Can you provide some examples of what “resuming their life as if they had never left it” looks like?
Right now, the image in my mind is (e.g.) I wake up in the morning, make lunch plans with my husband, start working on the presentation for my client, die, am resurrected ten years later, finish the presentation for that client, and have lunch with my husband… is that what you have in mind as well?
That would be ideal.

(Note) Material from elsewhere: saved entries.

Relaxed structures: MnI2O6

The amount of N in MnI2O6 was varied, by putting it in place of one O atom (site 6 of 6) in cells of 36 and 18 atoms. In each cell the atoms and the lattice relaxed.

MnI2O6 (P21), spin-polarized, not the ground state, relaxed in r2SCAN (VASP) (doubtful):
{"group": "P2_1", "cell": {"a": 5.622, "b": 5.036, "c": 9.681, "beta": 90.28}, "sites": [["I", "2a", 0.2617, 0.0656, 0.5677], ["I", "2a", 0.267, 0.581, 0.8999], ["Mn", "2a", 0.2338, 0.4999, 0.245], ["O", "2a", 0.0103, 0.7345, 0.3797], ["O", "2a", 0.0937, 0.782, 0.7793], ["O", "2a", 0.1541, 0.7149, 0.0615], ["O", "2a", 0.3363, 0.2756, 0.4212], ["O", "2a", 0.4549, 0.2663, 0.1072], ["O", "2a", 0.4613, 0.2249, 0.6916]]}

MnI2O6 (P21), spin-polarized, not the ground state, relaxed in PBEsol (VASP):
{"group": "P2_1", "cell": {"a": 5.537, "b": 4.968, "c": 9.512, "beta": 90.23}, "sites": [["I", "2a", 0.2628, 0.0572, 0.5671], ["I", "2a", 0.2673, 0.5742, 0.8998], ["Mn", "2a", 0.233, 0.5024, 0.2449], ["O", "2a", 0.018, 0.7359, 0.3835], ["O", "2a", 0.0941, 0.7843, 0.7729], ["O", "2a", 0.1438, 0.7164, 0.0638], ["O", "2a", 0.3472, 0.2778, 0.4179], ["O", "2a", 0.4473, 0.2694, 0.1039], ["O", "2a", 0.4604, 0.2271, 0.6973]]}

N substituting for O (site 6 of 6) in MnI2O6 (P21), 4.17% N, spin-polarized, not the ground state, relaxed in r2SCAN (VASP):
36
Lattice="-5.5561 5.0496 0.0153 5.5741 5.0676 -0.0278 0.0713 -5.048 -9.6045" pbc="T T T"
O 0.966 -1.452 -9.034
O 0.882 3.622 -9.035
I 4.114 0.421 -8.705
O 2.558 1.373 -8.669
I -1.421 0.359 -8.618
O -2.987 1.283 -8.551
O 5.07 1.467 -7.557
O -0.462 1.377 -7.453
Mn 1.352 -2.551 -7.264
Mn 1.353 2.527 -7.282
O -2.513 3.674 -6.704
O 3.042 3.663 -6.601
O 0.1 -1.334 -5.956
O 0.119 3.721 -6.025
O 1.924 1.381 -5.586
O -3.655 1.517 -5.498
I -1.407 2.901 -5.472
I 4.181 2.852 -5.432
I 1.5 0.322 -4.172
O -1.801 4.055 -4.114
I 1.595 5.463 -4.092
O 3.765 3.875 -3.981
O -0.053 1.157 -3.676
O 0.071 6.332 -3.505
O 2.591 1.156 -2.968
N -2.766 1.144 -2.837
Mn -1.309 0.028 -2.388
Mn -1.246 5.064 -2.358
O 0.531 3.883 -2.147
O -5.113 4.039 -2.115
O -2.588 3.882 -1.061
O 3.1 3.853 -1.066
I 1.533 2.908 -0.989
I 1.43 8.016 -1.017
O -0.872 1.058 -0.649
O -0.848 6.098 -0.569

N substituting for O (site 6 of 6) in MnI2O6 (P21), 8.33% N, spin-polarized, not the ground state, relaxed in r2SCAN (VASP) (doubtful):
18
Lattice="-0.0372 -5.0727 0.0353 -5.5339 -0.0388 0.0682 0.16 0.0645 -9.5026" pbc="T T T"
O -4.59 -1.451 -8.861
I -1.426 -4.697 -8.52
O -2.983 -3.749 -8.494
O -0.475 -3.634 -7.387
Mn -4.166 -2.561 -7.125
O -2.484 -1.384 -6.527
O -5.396 -1.359 -5.86
O -3.595 -3.583 -5.413
I -1.349 -2.172 -5.337
I -3.94 -4.677 -3.965
O -1.73 -1.034 -3.953
O -5.478 -3.811 -3.401
N -2.745 -3.892 -2.741
Mn -1.275 -5.014 -2.324
O -5.079 -1.085 -2.061
O -2.545 -1.244 -0.986
I -4.11 -2.171 -0.941
O -0.913 -4.084 -0.584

In practice, I would settle for “die, am resurrected ten years later, suffer a week’s worth of culture shock, am re-hired (or, if we’re past the Singularity, go do something interesting), have lunch with my cooperating husband”, etc.
Can you provide some examples of what “resuming their life as if they had never left it” looks like?
Right now, the image in my mind is (e.g.) I wake up in the morning, make lunch plans with my husband, start working on the presentation for my client, die, am resurrected ten years later, finish the presentation for that client, and have lunch with my husband… is that what you have in mind as well?
That would be ideal. In practice, I would settle for “die, am resurrected ten years later, suffer a week’s worth of culture shock, am re-hired (or, if we’re past the Singularity, go do something interesting), have lunch with my cooperating husband”, etc.
Fair enough; thanks for clarifying.
For my own part, I think the “ideal” version would terrify me, but the settle-for version I could tolerate.